The Hackett Group defines enterprise performance management as “the organizational competency to dynamically manage execution of the business strategy through improved management decision-making, the alignment of behaviors of stakeholders with the organization’s strategic objectives, dynamic measurement of goals and performance, and the leveraging of analytical and modeling capabilities.”

How to Realize EPM’s Benefits

EPM is a foundational capability in a digital world. Business leaders must have the right information at the right time to effectively respond to fast-changing market and customer expectations. High-caliber EPM empowers executives to make data-driven decisions regarding resource allocation, define strategic objectives, and set annual targets with strategies for achieving them.

It’s intuitive that first-rate EPM is good for business. However, The Hackett Group’s 2018 EPM Performance Study reveals this is more than a “gut feel.” Our proprietary analysis shows that EPM top performers earn a higher return on equity vs. industry average while peer underperform their industry. EPM top performers also have superior gross margins, whereas peers fall short of their industry average.

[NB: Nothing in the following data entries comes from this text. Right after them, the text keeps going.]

A fitted model's guesses for real and hypothetical materials (not simulated directly):

* triclinic Ca1 Ni3 O24 Si8 Sr4 (space group No. 2): ML-HSE06 hybrid DFT ε_∞ 2.9
* monoclinic Al1 Cs1 Hg1 Te3 (space group No. 14): ML-r2SCAN meta-GGA modulus of rigidity (G) 7 GPa
* trigonal Cr3 Ga1 S6 (space group No. 156): ML-HSE06 hybrid DFT estimated band gap 1.6 eV
* glassy Ca0.43Mg0.35Si0.22: ML-r2SCAN meta-GGA (remark: a learned potential made the glass) energy of formation from the elements -0.2 eV atom⁻¹
* Ba3Ga2Te6 (space group C2/c), (001) surface, from the bulk band edges: ML-r2SCAN+rVV10 E_vac − E_VBM 4.7 eV
* orthorhombic Cs1 Pd1 Sn1 (space group No. 62): ML-r2SCAN+rVV10 ΔH_f -0.3 eV atom⁻¹
* Ni(111)/InTaO4(010) (wolframite structure) interface: ML-r2SCAN+rVV10 with HSE06 band edges electron Schottky barrier 1.9 eV
* Ti3MnFe3AuC2 (space group P3m1), (01-13) surface: an ML model of the study of adsorption in HSE06+D4 (starting from r2SCAN's structures) adsorption energy of sulfur from HSE06 with the D4 dispersion correction -3.2 eV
{"compound": "amorphous Si38Sr24Mg20La18 oxide", "method": "ML-HSE06 hybrid DFT", "remark": "a learned potential made the glass", "estimated gap with tail states [eV]": 5.4}
{"compound": "Ag2Rh12P7", "space_group": "P-6", "method": "ML-r2SCAN meta-GGA", "shear modulus [GPa]": 60}
{"compound": "Pd5Pt2Au2", "space_group": "P-1", "method": "ML-r2SCAN meta-GGA", "energy of formation [eV per atom]": 0.0}
{"compound": "glassy Fe37B37Co26", "method": "ML-r2SCAN meta-GGA", "remark": "a learned potential made the glass; the modulus is about 15% above a fully relaxed glass's", "Young's modulus [GPa]": 219}
{"compound": "tetragonal ThTaTi5C4", "space_group": "No. 79", "method": "ML-r2SCAN meta-GGA", "plasma frequency [eV]": 2.8}
{"compound": "trigonal NiNpCl6", "space_group": "No. 162", "method": "ML-r²SCAN+U+rVV10", "hole mass [m_e]": 12}
{"compound": "amorphous SiO2/HfO2 with an oxide layer of 75% Rb and 25% Ca", "method": "ML-r2SCAN meta-GGA", "remark": "a learned potential made the glass; this method failed a lab check; the HfO2 is largely crystalline", "threshold shift [V]": -1.92}
{"compound": "triclinic KFe(NO3)(PO4)", "space_group": "No. 2", "system": "(010) surface plane, from the bulk band edges", "method": "ML-r²SCAN+U", "ionization potential [eV]": 6.6}
{"compound": "orthorhombic InGaCl4", "space_group": "No. 62", "method": "ML-r²SCAN+rVV10", "mean electron mass [electron masses]": 1.0}
{"compound": "orthorhombic Gd2DyY6HS13", "space_group": "No. 25", "method": "ML-r²SCAN+rVV10", "bulk modulus [GPa]": 80}
{"compound": "orthorhombic Sc2Te3", "space_group": "No. 70", "system": "Zn replacing Sc (ZnSc), in the growth that favours it most", "method": "ML-r²SCAN+rVV10 with HSE06 band edges", "remark": "further charges may be stable", "formation energy with Fermi level in mid gap [eV]": 0.7}
{"compound": "crystalline Sc gate electrode on a-Al2O3", "method": "ML-r2SCAN meta-GGA", "remark": "a learned potential made the glass; this method failed a lab check", "effective work function [eV]": 3.4}
{"compound": "Co(0001)/baddeleyite-type HfO2(−111) interface", "method": "ML-r²SCAN+rVV10", "remark": "this method failed a lab check", "work of separation [J/m²]": 1.4}
{"compound": "R-3m NaInS2(10-14) deposited on P-4m2 AlGaAs2(100) [zincblende (110)]", "method": "ML-r²SCAN+rVV10 with HSE06 band edges", "valence offset (film less substrate) [eV]": -2.0}
{"compound": "AlN(10-10)–MgRh interface", "method": "ML-r²SCAN with HSE06 band edges", "remark": "this method failed a lab check", "electron barrier [eV]": 3.0}
{"compound": "Sr2RhCu3", "space_group": "P3m1", "method": "ML-r2SCAN meta-GGA", "energy of formation [eV per atom]": -0.1}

Being better at EPM pays off. But what does “better” mean? In our research and work with clients we find EPM leaders eclipse peers across four critical dimensions:

  1. They integrate the planning process across the enterprise. EPM top performers act as the “design authority” and “orchestrator” of all planning activities. They synchronize the organization’s planning cadence and link disparate data sources to combine financial and non-financial KPIs. They also help clarify accountability across the organization, and are better at securing top-management support for evolving the company’s collaborative planning process.
  2. They have superior forecasting processes. EPM top performers complete the forecast 3.5X faster and are also more accurate than peers. They use a small team and look at high-level information. And they forecast on a rolling basis, deploying driver-based modelling, to produce future insight to guide executive decisions.
  3. They provide more analytics-driven insight. EPM top performers support management with sophisticated analytics. They deliver their insights into current and future performance via multiple channels that are suited to the requirements of different stakeholders. They also report faster and anchor their insights in the KPIs that matter the most.
  4. They effectively collaborate with business partners. Last but not least, EPM top performers embed collaboration with the business into their daily work. Their analysts have greater business acumen. They also dedicate almost twice as many staff to full-time partnering roles, so they can support business strategy formulation and provide actionable, value-creating insight.

Conclusion

EPM coalesces strategic and annual planning, forecasting, reporting, and business and performance analysis to enhance enterprise performance. Typical organizations significantly lag EPM leaders, which implies they can vastly improve.

To catch up, they need to

  • Synchronize disparate planning activities;
  • Speed up and extend their forecast horizon;
  • Augment their analytics savviness; and
  • Collaborate more effectively with their internal stakeholders.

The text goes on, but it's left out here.